Felipe Esparza - Last Comic Standing
By Kiko Martinez
San Antonio Current contributing writer
After two months taking the stage in front of all of America, 40-year-old comedian Felipe Esparza was named the winner of the seventh season of the hit TV talent show “Last Comic Standing” on Aug. 9. The win included $250,000 and a deal for a sitcom on NBC. Originally from East Los Angeles, Esparza, who is the first Latino to win the title since the series started back in 2003, jumped on the phone with me last week to talk about his victory and how he went from a troubled teenager to a champion comedian.
You looked pretty dumbfounded when you heard your name announced as the winner of Last Comic Standing.
Man, white people haven’t seen that look since O.J. [Simpson] was released.
Have they cut you your check for $250,000 yet?
Not yet, man. They said in 90 days.
Then it’s straight to the bank, right?
Nah, I’m taking it to the check cashing place, dawg. They’re going to charge me $20,000 to cash it.
You’ve been doing stand-up comedy for 16 years now, but how else were you making a living?
I worked at Dodger Stadium cooking hotdogs. When the game was over I would run over to the Comedy Store to go up on stage at midnight.
How do you like your hotdog?
Oh, man, I like them boiled and then grilled. Then I like mine with mayonnaise, tomatoes and onions, and avocado.
Growing up in East L.A. you’ve stated that you used to run with the wrong crowd when you were a kid. Can you expand on that experience and how you were able to escape that lifestyle?

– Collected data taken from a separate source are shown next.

DFT results

Pd5GeP (P4/mmm)
functional: r2SCAN
G-modulus: 46.8 GPa
modulus of elasticity: 129 GPa
Poisson ratio (ν): 0.38
density ρ: 10.1 g/cc
bulk modulus: 175 GPa
A^U: 0.49

BaB12H12 (barium dodecahydro-closo-dodecaborate) (P31c)
functional: r2SCAN
pressure coefficient of the band gap dE_g/dP: 70.9 meV/GPa
calculated volumetric deformation potential of the energy gap: -1.29 eV
calculated aV (lowest direct gap): -1.34 eV
bulk modulus: 18.2 GPa

anilite Cu7S4
functional: r2SCAN
R(450 nm): 35 %
R(550 nm): 30 %
R(633 nm): 27 %
R(650 nm): 26 %

Pd3Pt2Ag (P4/mmm)
functional: r2SCAN
relative change in magnetic moment per unit volumetric strain, (dM/M)/(dV/V): 3.91
bulk modulus: 188 GPa

Ca2PdGa (R3m)
functional: r2SCAN+rVV10
interband ε2 at 3 eV: 2.9
interband ε2 at 5 eV: 3.6

Zr2TiTe4 (C2/m)
functional: r2SCAN+rVV10
magnetization M: 0.00 μB/atom

CuAuSe3S (P21/m)
functional: r2SCAN
average QTAIM charge of Cu: 0.47 e
average QTAIM charge of Au: 0.15 e
average QTAIM charge of Se: -0.11 e
average QTAIM charge of S: -0.31 e

LaRhF7 (P21/c)
functional: HSE06
calculated energy gap: 2.39 eV

Y2CuAl (Amm2)
functional: r2SCAN
atomic volume: 23.4 Å^3/atom

Mn(SO4)(OH)·2H2O (P21/c)
functional: r2SCAN+U+rVV10
average Bader volume of Mn: 7.9 Å³
average Bader volume of H: 1.6 Å³
average Bader volume of S: 3.4 Å³
average Bader volume of O: 15.3 Å³

La8Sb5Se (I-4)
functional: r2SCAN+rVV10
ρ × λ (worst axis): 31.9 ×10⁻¹⁶ Ω m²

EuAg2Te2 (P-3m1)
functional: r2SCAN+rVV10
hole eff. mass (ab plane): 1.2 m0
m*h,∥c: 1.7 m0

Yeah, I grew up in Boyle Heights, the capital of East L.A. I lived in the housing projects. It was eight blocks of housing projects. When I was a kid there were a lot of gangs. We couldn’t even go outside and play. There were always fights outside and we always heard gunshots. I ran with gangs when I was 13 years old all the way to 20. When I was 20 I was a drug addict. I went to live at a men’s home for a year and a half. When I got out I was sober. I got a job with UPS, but I quit. Then I got the job at Dodger Stadium and was there for a long time.
Your adolescence doesn’t sound like the optimal place for an aspiring comedian to find the humor in everyday life.
All I knew was my neighborhood and I always made everyone laugh. I turned everything into a joke. I said this joke on Last Comic Standing: "I grew up in a gated community. The windows were gated. The back door was gated. The front door was gated.” It was a fortress.
How does it feel to be the first Latino to win Last Comic Standing?
Oh, man, it was the best to win but after I won I thought, “Oh, man, I’m also Latino, too!” So, after I realized I was Latino, it made the winning even better. I beat them not just as a comedian, but a Latino comedian. I should get two awards.
Too bad you don’t get another $250,000 for being Latino.
If that were to happen they’d probably give it to me in payments or they would have given me an IOU.
How do you feel when people throw all Latino comedians in the same category?
People do throw us in the same category, but after I won, not anymore. Before, they would just say, “Oh, he’s a Latino comedian. He tells Latino jokes. His comedy is just ethnic humor.” Not this time baby. This time a real motherfucker won.
So, how do you feel about Latino comedians that base their jokes only on race?
I say good for them. It opened doors for us. Paul Rodriguez opened doors for George Lopez. George Lopez opened those doors for Carlos Mencia. Carlos Mencia closed the doors. Then I got here and reopened them!
Not too many comedians think too highly of Carlos, huh?
Nah, because they consider him a joke stealer, that’s why. And good for him. Carlos kicked everybody’s ass and he did it his way. That guy is a millionaire. Leave him alone.
What if he steals one of your jokes?
Oh, man, believe me, there would be a hit on him. A lot of inmates in Chino prison have cell phones and voted for me. If Carlos Mencia or any of his family members get locked up, they’re going after them.